Welcome back to our discussion of The Heights. Raise your hand if you were able to stop reading at the end of part 4. If you were, I take my hat off to you. I didn’t have as much willpower—the story just keeps getting juicier and juicier and I couldn’t resist looking ahead (just a little). But for the sake of this discussion, let’s all pretend we read only to the point where Kate and the boys leave for their Disney adventure.
Pretending is actually a skill worth honing while reading this story. There are some plot elements in parts 3 and 4 that are possible to swallow only with a bit of make-believe. (Jeff Slade inviting Kate and Tim on a trip with his fiancé because they are “role models for him” is one of them; Tim finishing his doctoral thesis while caring full-time for two kids is another.) But if you can suspend your disbelief long enough, there’s little to hold you back from enjoying the rushing storyline of this addictive book.

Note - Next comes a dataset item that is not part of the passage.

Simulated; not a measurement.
{"formula": "Pb2Cu(BO3)2", "space_group": "P2_1/c", "property": "lattice thermal conductivity", "of": {"temperature_K": 600}, "method": {"name": "the phonons' Boltzmann equation with three-phonon, four-phonon and isotope scattering but none by spins, and wave-like tunnelling between branches, on forces from r²SCAN", "program": "The DFT code, phono3py 4.13 and FourPhonon 1.3, with our own scripts for the force constants", "known_error": "In our tests near 300 K, some in PBEsol, crystals that were too anharmonic for this method or had imaginary modes came out at 0.3 to 4 times the measured value."}, "notes": ["The crystal is taken as perfectly ordered, and any mixing of its elements on one kind of site, as in a solid solution, would usually lower the conductivity, and greatly if their masses differ widely.", "The forces are those of the ferromagnetic state that was calculated, at 0 K. Heat that the spins carry is left out, and so is their scattering of phonons. That scattering would lower the lattice's part, above all where the spins are disordered. In our test at 300 K, MnF₂, MnO and MnTe, and NiO and Fe₂O₃ with a U, came out at 0.7 to 1.4 times their measured conductivities, but Cr₂O₃ at 3.4 times.", "Wavevectors q are in the reciprocal axes of the conventional cell.", "The vibrations are calculated without spin–orbit coupling, which can shift them with such heavy atoms.", "The remaining notes are on the crystal's structure and ground state.", "r²SCAN binds monovalent Cu in oxides too weakly against divalent Cu and the metal, by about 0.1 eV for each Cu atom in our test against measurement. So it makes Cu₂O unstable against CuO and Cu, though the real one is stable.", "r²SCAN can choose the wrong magnetic order, or give one to a crystal that really has none."], "caution": "Some of these results are doubtful; see the notes after them.", "values": {"conductivity_W_per_m_K": null}, "structure": {"cell": {"a": 5.661, "b": 8.793, "c": 6.187, "beta": 115.07}, "sites": [["Pb", "4e", 0.3077, 0.1081, 0.6636], ["Cu", "2a", 0, 0, 0], ["B", "4e", 0.2343, 0.7485, 0.8426], ["O", "4e", 0.0089, 0.6814, 0.3207], ["O", "4e", 0.2359, 0.5944, 0.7919], ["O", "4e", 0.4703, 0.6777, 0.4139]], "relaxed_in": "r²SCAN", "starting_structure": "a calculated one from the Materials Project"}, "ground_state": {"method": "r²SCAN", "program": "dft", "energy_above_hull_meV_per_atom": 5, "magnetic_order": "ferromagnetic", "kind_of_order_is_decided_in_this_method": false}, "notes_on_the_results": {"notes": ["The conductivity isn't settled, since at 600 K the calculated widths of its phonons are on average 9.3% of their frequencies, and we trust this perturbation theory only up to 8%. The fitted force constants give no imaginary phonon.", "The solution itself came to 1.03 W/(m K), as a mean over directions. That and the figures below may be far off, and count as no values. In our tests, crystals that were too anharmonic mostly came out at 0.4 to 0.9 times their measured conductivities, but CuI at 4 times. The force constants were fitted to the forces in 70 randomly displaced supercells, with Born charges found by perturbation theory with PBEsol+U, on the crystal as relaxed in that, with a U of 7 eV on Cu.", "By direction, the solution came to 1.05 W/(m K) along a, 1.11 along b and 0.94 along c.", "The heat capacity is 2.86 MJ/(m³ K). In displacements as large as classical thermal motion's, the cubic forces are 20% of the harmonic ones. The strongest bonds set that figure, which says little of a loosely held atom. Over all the modes, most of which carry little heat, the phonons' widths are on average 9.3% of their frequencies. Four-phonon collisions make 25% of the scattering of those that carry the heat.", "Half of the heat is carried by phonons below 34 cm⁻¹, and nine tenths below 281, in a spectrum that reaches 1333 and whose widest gap runs from 927 to 1178. Half is carried by free paths of over 6.8 nm, in modes that hold 0.63% of the heat capacity. Half is carried by phonons that are faster than 1.7 km/s, and half by those that live longer than 3.5 ps. These medians follow whichever modes still carry the heat, so more scattering can raise them.", "By frequency, in steps of 100 cm⁻¹ from zero, the shares of the heat are 77, 8, 6, 2, 0, 1 and 1%, with 5% above 700. By branch, counted from the lowest at each wavevector, the first 6 carry 23, 25, 16, 3, 2 and 1%, and the other 60 together 30%.", "These are the 8 modes with the largest shares of the heat on this mesh of 315 wavevectors, each with its number of equivalent wavevectors, its frequency, speed and lifetime, and their joint share: branch 1 at q = (0, 0, 1/7), ×2, 15 cm⁻¹, 1.9 km/s, 37 ps, 4.4%; branch 3 at q = (1/9, 0, 0), ×2, 28 cm⁻¹, 3.7 km/s, 10 ps, 4.2%; branch 2 at q = (1/9, 0, 0), ×2, 14 cm⁻¹, 2.0 km/s, 29 ps, 3.3%; branch 2 at q = (0, 1/5, 0), ×2, 17 cm⁻¹, 2.2 km/s, 19 ps, 3.0%; branch 3 at q = (1/9, 0, −1/7), ×2, 30 cm⁻¹, 3.3 km/s, 7.9 ps, 2.9%; branch 2 at q = (0, 0, 1/7), ×2, 20 cm⁻¹, 2.2 km/s, 12 ps, 2.0%; branch 1 at q = (1/9, 1/5, −1/7), ×4, 21 cm⁻¹, 1.7 km/s, 12 ps, 1.9%; branch 1 at q = (1/9, 1/5, 0), ×4, 19 cm⁻¹, 1.8 km/s, 11 ps, 1.8%. The modes nearest Γ also stand for the longer waves that the mesh misses, so their shares, and those of the lowest frequencies, depend on the mesh. The four-phonon rates are sampled at random, so the lifetime and share of a mode that is scattered mostly that way can be far off.", "It would be 20% higher without four-phonon scattering, 3% higher with one isotope of each element, and the same by relaxation times, which treat every collision as resisting the flow. Tunnelling between modes gives 49% of it, or 0.50 W/(m K), which is left out of the shares of the heat above. Our own correction for the longest sound waves, which phono3py's mesh samples poorly, gives 8% of the conductivity. In grains of 100 nm, whose walls scatter every phonon, it is 0.96 W/(m K), or 93% as much. That includes 0.50 W/(m K) of tunnelling, which was calculated again with the walls' scattering added to the modes' widths. Of the heat in those grains, tunnelling aside, half is carried below 38 cm⁻¹ and nine tenths below 302, and the lowest three branches carry 59%. With tunnelling, the conductivity within such a grain is 0.97 W/(m K) along a, 1.06 along b and 0.86 along c. Tunnelling isn't calculated again for the mean values without four-phonon scattering and with one isotope of each element, but is held at 0.50 W/(m K).", "By the fitted force constants, the lowest optical mode at Γ is 55 cm⁻¹, with 96% of its kinetic energy on Pb; and the lowest mode of the waves that double the cell, at q = (0, 1/2, 0), is 33 cm⁻¹, moving the atoms mostly along a, with 75% of its kinetic energy on Pb and 15% on O. Under 40 cm⁻¹ the fit can be off by tens of cm⁻¹, and can hide a weak instability. A mode can be low because its atoms are heavy, so these shares needn't show which atom is held most loosely.", "At 600 K its phonons are strongly damped. Heat then also shifts their frequencies, which is left out, and can change the value by a third or more.", "A separate calculation of its harmonic spectrum, by frozen waves, found no imaginary mode at its own wavevectors.", "The remaining notes are on the crystal's structure and ground state.", "The magnetic order is undecided, since the lowest states are too close to rank with confidence.", "The gap depends on the order: in r²SCAN and on the same k-points, another state, with opposed spins and no net moment, has a gap that is 0.26 eV wider.", "Without a U, the gap in r²SCAN of a compound with moments on an open d shell can be several times too narrow."]}, "run_times": {"this_property": ["Drawing of randomly displaced supercells: 3 s on 4 vCPUs (AMD EPYC).", "r²SCAN single point, 74 runs (spin-polarised): from 15 s (66 atoms, 6 k-points) to 72 s (110 atoms, 12 k-points) on 16 vCPUs, summing to 46 min.", "PBEsol+U single point, 4 runs (22 atoms, spin-polarised): from 8 s (24 k-points, light settings) to 13 s (40 k-points) on 4 vCPUs (AMD EPYC), summing to 44 s.", "PBEsol+U search for the lowest filling of the orbitals, 2 runs (22 atoms, 12 k-points, spin-polarised, light settings): 10 to 27 s each on 4 vCPUs (AMD EPYC).", "PBEsol+U relaxation, 2 runs (22 atoms, spin-polarised): 20 s (40 k-points, 10 steps) and 69 s (144 k-points, 2 steps) on 16 vCPUs.", "PBEsol+U single point with band energies, 3 runs (22 atoms, 144 k-points, spin-polarised): from 22 s (bands at 96 k-points) to 22 s (bands at 44 k-points) on 16 vCPUs (AMD EPYC), summing to 66 s.", "PBEsol+U DFPT permittivity and Born charges with their ground state (22 atoms, 60 k-points, further k-points of its own for the field's response, spin-polarised): 57 s on 16 vCPUs (AMD EPYC).", "phono3py and FourPhonon, phonon Boltzmann transport with three-phonon scattering and randomly sampled four-phonon processes, after a fit of force constants to given forces (22 atoms, 315 three-phonon q-points): 13 min on 16 vCPUs (Intel Xeon).", "Together these used 17 vCPU-hours."]}}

In general, I try to avoid discussions about whether a man can truly write a woman well—and vice versa—because so many authors have proven themselves adept at both voices. But here, I think Hedges does best with his portrait of Tim, who has really grown on me. He is boyish in his eagerness to please and impress (witness the carefully curated outfit for his playdate in the park with Anna) but also convincingly oblivious (I thought it funny—and ominous, of course—when Kate tells him that she’s glad she married him instead of Jeff, and he hasn’t even realized it was a question). But what really put me in Tim’s camp was when he talks about his friendship with Lenny, the local homeless man. “All I did was buy him the occasional slice of pizza,” he says. “The truth was, I didn’t do nearly enough for him…I used Lenny to feel good about myself.” Tim’s honesty is refreshing, considering he isn’t the only person who benefits from his relationship with Lenny. Kate uses Tim and Lenny’s friendship to impress the fancy crowd at the Yuletide Ball dinner. And Bea uses Lenny’s death as an excuse to write to Tim and remind him of what she knows.

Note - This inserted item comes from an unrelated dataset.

13.89], [2.76, 8.21, 14.21], [-0.57, 3.07, 14.28], [0.48, 4.92, 14.8], [-9.87, 9.1, 14.8], [-2.05, 7.25, 15.31], [-7.59, 12.39, 15.38], [2.22, 7.84, 15.7], [2.38, 6.23, 15.9], [0.64, 8.2, 15.93], [-5.43, 11.13, 15.97], [-1.68, 4.79, 16.18], [1.28, 3.72, 16.44], [-2.22, 6.27, 16.61], [-5.79, 8.72, 16.77], [-6.75, 14.65, 17.03], [3.43, 4.86, 17.24], [-10.22, 9.61, 17.28], [-3.79, 10.59, 17.31], [0.74, 2.61, 17.51], [-6.48, 11.61, 17.83], [-1.35, 6.75, 17.9], [-8.83, 8.36, 18.42], [-4.39, 8.36, 18.42], [3.08, 6.75, 18.93], [0.91, 3.25, 19.0], [-6.65, 10.97, 19.32], [-8.22, 10.59, 19.52], [-5.79, 9.61, 19.55], [-1.0, 4.86, 19.59], [0.64, 6.29, 19.8], [-10.19, 8.68, 20.09], [2.21, 6.27, 20.24], [-6.11, 12.13, 20.33], [2.75, 4.8, 20.68], [-9.87, 11.1, 20.87], [5.11, 8.17, 20.93], [-2.11, 6.2, 20.87], [-2.21, 7.8, 21.15], [-0.25, 3.92, 21.38], [2.36, 7.22, 21.61], [-5.42, 9.18, 22.08], [-6.95, 13.21, 21.99], [-7.83, 11.28, 22.42], [-1.65, 8.07, 22.66], [-0.7, 3.85, 22.95], [-0.58, 2.24, 23.34], [-5.27, 12.05, 22.94], [1.04, 6.91, 23.49], [-7.53, 8.89, 23.49], [4.49, 7.98, 23.74], [-8.06, 10.42, 23.82], [0.19, 4.86, 23.82], [-9.64, 10.53, 24.08], [0.61, 0.83, 24.4], [-6.65, 13.92, 24.44], [2.65, 6.35, 24.67], [4.19, 6.83, 24.87], [-7.18, 11.03, 25.04], [-5.51, 12.29, 25.19], [4.62, 7.36, 26.33], [-4.19, 13.02, 7.21], [-3.45, 4.82, 7.93], [1.14, 11.58, 8.17], [-3.69, 12.17, 8.49], [-3.14, 10.66, 8.36], [-2.22, 3.7, 9.25], [-8.19, 7.05, 8.83], [1.23, 9.06, 9.08], [-4.37, 8.1, 9.33], [0.85, 10.59, 9.43], [-2.67, 13.06, 9.44], [-0.72, 10.73, 9.87], [-2.6, 9.36, 9.88], [-4.01, 5.55, 10.01], [-6.48, 6.4, 9.86], [-4.94, 6.91, 10.23], [-9.37, 7.37, 10.55], [1.65, 11.0, 10.81], [-2.78, 4.13, 11.4], [-1.34, 12.6, 11.12], [-2.89, 10.92, 11.61], [-5.05, 7.35, 11.8], [-9.6, 6.8, 12.07], [-2.31, 6.5, 12.27], [-2.86, 13.78, 12.31], [1.93, 9.03, 12.33], [-2.31, 2.07, 12.61], [-4.35, 4.6, 12.86], [-3.69, 10.43, 13.0], [-9.06, 7.9, 13.15], [-3.15, 8.97, 13.41], [-3.95, 6.95, 13.62], [-0.84, 12.38, 13.66], [0.91, 10.41, 13.69], [-5.17, 3.66, 13.89], [-6.11, 8.21, 14.21], [-3.53, 11.43, 14.28], [-2.48, 13.28, 14.8], [-1.0, 9.1, 14.8], [-5.0, 15.61, 15.31], [-4.63, 4.03, 15.38], [-6.65, 7.84, 15.7], [-6.48, 6.23, 15.9], [-8.22, 8.2, 15.93], [-2.48, 2.77, 15.97], [-4.63, 13.15, 16.18], [-1.68, 12.08, 16.44], [-5.17, 14.63, 16.61], [3.08, 8.72, 16.77], [-3.79, 6.29, 17.03], [-5.43, 4.86, 17.24], [-1.35, 9.61, 17.28], [-0.84, 2.23, 17.31], [-2.22, 10.97, 17.51], [-3.53, 3.25, 17.83], [-4.31, 15.11, 17.9], [0.04, 8.36, 18.42], [4.47, 8.36, 18.42], [-5.79, 6.75, 18.93], [-2.05, 11.61, 19.0], [2.22, 10.97, 19.32], [0.64, 10.59, 19.52], [3.08, 9.61, 19.55], [-3.95, 13.22, 19.59], [-8.22, 6.29, 19.8], [-1.35, 8.7, 20.09], [-6.66, 6.27, 20.2], [-3.19, 3.74, 20.38], [-6.11, 4.82, 20.67], [-0.97, 11.12, 20.87], [-3.79, 8.19, 20.97], [-4.98, 14.55, 20.98], [-5.14, 16.16, 21.17], [-3.03, 12.5, 21.44], [-6.57, 7.35, 21.44], [3.57, 9.19, 22.17], [-3.98, 4.9, 22.03], [0.93, 11.37, 22.5], [-10.5, 8.2, 22.65], [-3.61, 12.09, 22.9], [-3.26, 10.49, 23.09], [-2.31, 4.11, 23.18], [-8.04, 6.77, 23.09], [1.78, 9.16, 23.68], [-4.68, 8.21, 23.86], [0.91, 10.54, 23.93], [-3.18, 13.09, 24.06], [-0.6, 10.16, 24.34], [-2.38, 9.05, 24.37], [-3.77,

I also like Tim because I feel a bit sorry for him. All the other characters keep yammering on about how unlikely it would be for Anna to ever find him attractive. Finally, I started to feel insulted on his behalf. (And of course, it is a clever way for Hedges to show how little other people know about each other.)
Anna has also become more appealing—though, I still can’t figure out what she’s up to. For most of parts 3 and 4 I thought she was going to choose Kate over Tim. The scene in which she has Kate try on all those gorgeous dresses is a masterful piece of seduction—complete with a wedge thrown between husband and wife. (“I saw white,” Kate says of her fury when she hears Tim had told Anna she had nothing to wear to the ball.) And in the end, though Anna seems to be after Kate in a way that isn’t exactly sexual, she has certainly made a conquest: “Everyone has a price,” Kate declares. “Anna Brody had just named mine.”
For our next assignment let’s read the final section of The Heights by Friday November 18th. But before you go, I have a few more questions for you: What do you think Anna wants from Kate? And what does Anna mean when she tells her “Something’s wrong with the house?”